From the text on the Ritz-Carlton Rewards Credit Card, list every distinct dollar amount once, in order of first appearance.

*Page extract:*
- - -
There are plenty of great travel rewards cards out there — so many, in fact, that in can be hard to narrow down your choices. One way to start whittling down the best picks for you is to think about your travel goals. If you’re looking to earn free flights or work toward elite status with a frequent flyer program, a co-branded airline card is likely your best option. However, if your main goal is to earn free stays at hotels and enjoy some nice perks along the way, consider the following cards, many of which offer free nights as a sign-up offer or an account anniversary bonus.
Annual fee: $450
Sign-up bonus: Three complimentary nights at a Tier 1-4 Ritz-Carlton property after you spend $5,000 in the first three months
Earning rates: 5 points per dollar on Ritz-Carlton and partner hotel stays; 2 points per dollar on airline tickets purchased directly from the airline, and at car rental agencies and restaurants; and 1 point per dollar everywhere else
The card for this luxury hotel brand recently got a significant update, and luckily the changes make it a more appealing choice than ever. In addition to offering a better sign-up bonus (previously, it was two free nights after spending $4,000 in the first three months) that can get you well over $1,000 in value, the card now includes a Priority Pass Select lounge membership, an unlimited $100 discount on paid domestic flights for 2+ passengers and a Global Entry application fee credit. Other key benefits include an annual $300 travel credit (separate from the Global Entry fee reimbursement), a $100 hotel credit to use toward dining, spa and other services on paid stays of two nights or longer and automatic Gold elite status for your first account year. Chase raised the annual fee from $395 to $450, but considering the new benefits and the three free nights you get as a sign-up bonus, the Ritz-Carlton Rewards Credit Card could definitely be worth a place in your wallet.
- - -
*Dataset excerpt:*
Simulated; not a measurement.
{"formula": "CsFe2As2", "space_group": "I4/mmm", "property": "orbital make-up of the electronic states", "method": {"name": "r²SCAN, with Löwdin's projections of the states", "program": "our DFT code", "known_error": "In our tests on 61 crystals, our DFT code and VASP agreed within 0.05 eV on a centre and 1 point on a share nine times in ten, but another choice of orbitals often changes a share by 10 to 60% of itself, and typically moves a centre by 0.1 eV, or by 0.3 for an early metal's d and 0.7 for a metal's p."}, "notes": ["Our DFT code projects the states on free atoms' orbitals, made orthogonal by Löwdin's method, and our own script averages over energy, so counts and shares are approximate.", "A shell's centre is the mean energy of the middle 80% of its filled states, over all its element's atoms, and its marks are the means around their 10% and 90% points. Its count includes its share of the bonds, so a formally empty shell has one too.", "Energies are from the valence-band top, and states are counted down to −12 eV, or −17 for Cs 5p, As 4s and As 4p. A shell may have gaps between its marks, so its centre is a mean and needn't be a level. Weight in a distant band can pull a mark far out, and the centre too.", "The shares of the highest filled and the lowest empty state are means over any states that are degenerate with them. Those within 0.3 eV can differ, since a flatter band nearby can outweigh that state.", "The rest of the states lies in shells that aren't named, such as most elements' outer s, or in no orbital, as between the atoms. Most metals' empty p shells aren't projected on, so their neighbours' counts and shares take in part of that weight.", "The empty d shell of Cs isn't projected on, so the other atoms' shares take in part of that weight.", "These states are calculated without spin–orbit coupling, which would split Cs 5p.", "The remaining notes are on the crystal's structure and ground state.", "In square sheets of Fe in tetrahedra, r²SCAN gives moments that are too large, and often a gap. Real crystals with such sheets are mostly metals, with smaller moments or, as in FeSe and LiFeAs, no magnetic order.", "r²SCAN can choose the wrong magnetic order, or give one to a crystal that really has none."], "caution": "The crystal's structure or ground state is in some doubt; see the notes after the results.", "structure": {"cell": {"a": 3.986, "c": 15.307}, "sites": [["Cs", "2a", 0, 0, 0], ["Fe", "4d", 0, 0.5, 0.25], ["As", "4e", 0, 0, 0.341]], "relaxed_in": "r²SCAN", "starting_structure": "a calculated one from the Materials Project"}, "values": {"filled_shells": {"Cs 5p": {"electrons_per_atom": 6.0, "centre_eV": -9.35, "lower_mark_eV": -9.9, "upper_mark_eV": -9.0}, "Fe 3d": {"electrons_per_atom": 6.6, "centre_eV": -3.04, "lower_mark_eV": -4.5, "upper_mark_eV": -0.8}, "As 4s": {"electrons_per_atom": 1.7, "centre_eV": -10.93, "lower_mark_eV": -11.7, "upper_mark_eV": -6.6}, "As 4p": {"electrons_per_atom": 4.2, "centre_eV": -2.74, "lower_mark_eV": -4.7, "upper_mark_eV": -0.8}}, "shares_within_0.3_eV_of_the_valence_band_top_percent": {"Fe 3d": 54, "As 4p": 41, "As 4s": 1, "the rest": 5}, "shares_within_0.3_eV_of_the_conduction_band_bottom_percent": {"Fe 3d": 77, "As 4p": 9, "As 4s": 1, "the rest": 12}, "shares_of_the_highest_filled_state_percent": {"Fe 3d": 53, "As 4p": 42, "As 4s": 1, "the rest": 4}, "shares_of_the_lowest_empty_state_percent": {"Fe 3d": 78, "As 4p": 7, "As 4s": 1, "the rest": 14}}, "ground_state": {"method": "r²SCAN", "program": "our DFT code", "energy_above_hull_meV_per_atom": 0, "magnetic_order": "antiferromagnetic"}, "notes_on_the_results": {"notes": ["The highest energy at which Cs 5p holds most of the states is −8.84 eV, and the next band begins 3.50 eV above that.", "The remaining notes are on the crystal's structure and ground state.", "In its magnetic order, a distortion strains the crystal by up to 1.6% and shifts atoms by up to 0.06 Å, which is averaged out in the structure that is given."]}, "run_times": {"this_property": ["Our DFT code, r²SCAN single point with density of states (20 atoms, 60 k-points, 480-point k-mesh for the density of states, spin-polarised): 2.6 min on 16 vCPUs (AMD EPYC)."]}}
- - -
*Your response:*
$450
$5,000
$4,000
$1,000
$100
$300
$395